Armenia & Turkey adopt 'roadmap' to resolve century-old conflict
According to the Ria Novosti news agency, the resulting joint statement declares that the countries have carried out “intensive work aimed at normalizing and developing bilateral ties in the spirit of good neighbors, and of mutual respect – therefore strengthening peace, stability, and security in the whole region.”
Currently, there are no diplomatic relations between Armenia and Turkey. The border between the countries was closed on Ankara’s initiative in 1993 during the Nagorno-Karabakh conflict between Armenia and Turkey’s ally Azerbaijan.
According to some reports, Turkey has laid down a precondition that Armenia should stop pushing for the international recognition of what it calls genocide of Armenians by Turkey in the beginning of the 20th century.
For the last two years, Yerevan and Ankara’s representatives have been holding closed talks in Switzerland aimed at normalizing relations.
Lately, the contacts between Turkey and Armenia have become quite active. The breakthrough came in September 2008, when the president of Turkey, Abdullah Gul, visited Yerevan for the first time ever to attend a 2010 World Cup Armenia-Turkey qualifier on Serzh Sargsyan’s invitation.
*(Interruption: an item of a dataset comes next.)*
6.16, 23.81], [-5.33, -1.03, 25.04], [-5.32, 7.17, 27.69], [-7.11, 6.14, 28.9], [-5.32, -1.06, 30.15], [-10.67, -2.06, 7.32], [-1.78, 9.23, 8.55], [-12.45, -1.03, 9.77], [-10.67, -2.05, 12.4], [0.0, 0.0, 13.63], [-12.45, -1.03, 14.85], [-10.67, -2.05, 17.49], [0.0, 0.0, 18.72], [-12.45, -1.03, 19.95], [-10.67, -2.05, 22.59], [0.0, 0.0, 23.81], [-12.45, -1.03, 25.04], [-10.67, -2.05, 27.76], [-0.01, 0.0, 28.96], [-12.43, -1.03, 30.22], [-12.45, 1.02, 7.32], [-1.78, 3.07, 8.55], [-1.78, 5.13, 9.77], [-12.45, 1.03, 12.4], [-1.78, 3.08, 13.63], [-1.78, 5.13, 14.85], [-12.45, 1.03, 17.49], [-1.78, 3.08, 18.72], [-1.78, 5.13, 19.95], [-12.45, 1.03, 22.59], [-1.78, 3.08, 23.81], [-1.78, 5.13, 25.04], [-12.42, 1.03, 27.78], [-1.77, 3.07, 28.95], [-1.82, 5.11, 30.19], [-1.78, 7.18, 7.32], [-3.56, 6.15, 8.55], [-3.56, 8.21, 9.77], [-1.78, 7.19, 12.4], [-3.56, 6.16, 13.63], [-3.56, 8.21, 14.85], [-1.78, 7.19, 17.49], [-3.56, 6.16, 18.72], [-3.56, 8.21, 19.95], [-1.78, 7.19, 22.59], [-3.56, 6.16, 23.81], [-3.56, 8.21, 25.04], [-1.76, 7.19, 27.75], [-3.56, 6.14, 28.93], [-3.61, 8.21, 30.15], [-12.55, 0.0, 48.68], [-10.91, 3.26, 48.67], [-10.05, -1.27, 48.4], [-9.3, 6.5, 48.37], [-10.01, -1.49, 45.62], [-8.38, 1.72, 45.48], [-9.26, 6.28, 45.51], [-10.9, 3.85, 45.33], [-13.39, 5.2, 42.6], [-10.0, -0.86, 42.41], [-10.89, 3.76, 42.41], [-8.39, 2.33, 42.22], [-10.92, 3.64, 39.49], [-9.31, 6.83, 39.31], [-8.42, 2.21, 39.31], [-10.06, -0.25, 39.12], [-12.56, 1.1, 36.44], [-10.94, 4.27, 36.24], [-10.04, -0.35, 36.18], [-7.52, -1.74, 36.04], [-10.03, -0.5, 33.4], [-12.57, 1.6, 33.01], [-13.41, 6.26, 33.18], [-10.88, 5.0, 33.16], [-8.4, 1.03, 48.68], [-6.76, 4.28, 48.67], [-5.9, -0.25, 48.4], [-5.15, 7.53, 48.37], [-5.86, -0.47, 45.62], [-4.23, 2.75, 45.48], [-5.11, 7.31, 45.51], [-6.75, 4.88, 45.33], [-9.24, 6.22, 42.6], [-5.85, 0.17, 42.41], [-6.74, 4.79, 42.41], [-4.24, 3.35, 42.22], [-6.77, 4.67, 39.49], [-5.16, 7.85, 39.31], [-4.27, 3.23, 39.31], [-5.91, 0.77, 39.12], [-8.41, 2.13, 36.44], [-6.79, 5.31, 36.23], [-5.89, 0.69, 36.16], [-3.37, -0.72, 36.05], [-5.86, 0.55, 33.37], [-8.47, 2.72, 33.06], [-9.26, 7.31, 33.14], [-6.76, 6.03, 33.15], [-4.25, 2.05, 48.68], [-2.61, 5.31, 48.67], [-1.75, 0.78, 48.4], [-13.45, 5.47, 48.37], [-1.72, 0.56, 45.62], [-12.53, 0.7, 45.48], [-13.41, 5.26, 45.51], [-2.6, 5.91, 45.33], [-5.09, 7.25, 42.6], [-1.7, 1.19, 42.41], [-2.59, 5.81, 42.41], [-12.54, 1.3, 42.22], [-2.62, 5.69, 39.49], [-13.45, 5.8, 39.31], [-12.56, 1.18, 39.31], [-1.77, 1.8, 39.12], [-4.26, 3.16, 36.43], [-2.64, 6.33, 36.23], [-1.75, 1.71, 36.17], [-11.67, -2.78, 36.07], [-1.72, 1.53, 33.38], [-4.26, 3.72, 32.97], [-5.11, 8.32, 33.15], [-2.57, 7.02, 33.14]], "relaxed_positions_A": [[-8.89, 1.02, 7.32], [-10.67, -0.01, 8.55], [-10.67, 2.05, 9.77], [-8.89, 1.03, 12.4], [-10.67, 0.0, 13.63], [-10.67, 2.05, 14.85], [-8.89, 1.03, 17.49], [-10.67, 0.0, 18.72], [-10.67, 2.05, 19.95], [-8.89, 1.03, 22.59], [-10.67, 0.0, 23.81], [-10.67, 2.05, 25.04], [-8.9, 1.03, 27.72], [-10.66, -0.0, 28.98], [-10.65, 2.05, 30.22], [-10.67, 4.1, 7.32], [-12.45, 3.07, 8.55], [-12.45, 5.13, 9.77], [-10.67, 4.11, 12.4], [-12.45, 3.08, 13.63], [-12.45, 5.13, 14.85], [-10.67, 4.11, 17.49], [-12.45, 3.08, 18.72], [-12.45, 5.13, 19.95], [-10.67, 4.11, 22.59], [-12.45, 3.08, 23.81], [-12.45, 5.13, 25.04], [-10.7, 4.1, 27.76], [-12.45, 3.08, 29.01], [-12.47, 5.16, 30.22], [-5.34, 1.02, 7.32], [-7.12, -0.01, 8.55], [-7.12, 2.05, 9.77], [-5.33, 1.03, 12.4], [-7.11, 0.0, 13.63], [-7.11, 2.05, 14.85], [-5.33, 1.03, 17.49], [-7.11, 0.0, 18.72], [-7.11, 2.05, 19.95], [-5.33, 1.03, 22.59], [-7.11, 0.0, 23.81], [-7.11, 2.05, 25.04], [-5.35, 1.02, 27.63], [-7.1, -0.01, 28.9], [-7.08, 2.05, 30.12], [-7.12, 4.1, 7.32], [-8.89, 3.07, 8.55], [-8.89, 5.13, 9.77], [-7.11, 4.11, 12.4], [-8.89, 3.08, 13.63], [-8.89, 5.13, 14.85], [-7.11, 4.11, 17.49], [-8.89, 3.08, 18.72], [-8.89, 5.13, 19.95], [-7.11, 4.11, 22.59], [-8.89, 3.08, 23.81], [-8.89, 5.13, 25.04], [-7.14, 4.1, 27.67], [-8.89, 3.08, 28.94], [-8.86, 5.16, 30.18], [-8.89, 7.18, 7.32], [-10.67, 6.15, 8.55], [-8.89, -1.03, 9.77], [-8.89, 7.19, 12.4], [-10.67, 6.16, 13.63], [-8.89,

The presidents met at the match, and Sargsyan is going to pay a return visit to Istanbul in October 2009.
Normalization of relations between Yerevan and Ankara is one of the conditions of Turkey’s joining the EU.
Washington, Turkey’s ally that has been actively pushing for Yerevan-Ankara talks, welcomes the move.
US State Department spokesman Robert Wood is quoted as saying: "It has long been and remains the position of the United States that normalization should take place without preconditions, and within a reasonable timeframe."
Genocide or casualties of war?
The sticking point which has spoiled Armenia-Turkey relations for almost a century is the mass killing of as many as 1.5 million Armenians by the Ottoman Empire during and just after World War I.
Armenia insisted on the term 'genocide,' as the events included massacres and mass deportations under conditions designed to lead to the death of the deportees, and it has been widely recognized.
Twenty-one countries, including Russia, France, Italy, Canada, and the most of US states, have adopted resolutions acknowledging the Armenian genocide as a historical event.
Turkey insists that the figure is exaggerated, claiming around 300,000 died, and does not accept the term ‘genocide’.
The country stands firm on the position that those deaths were war casualties.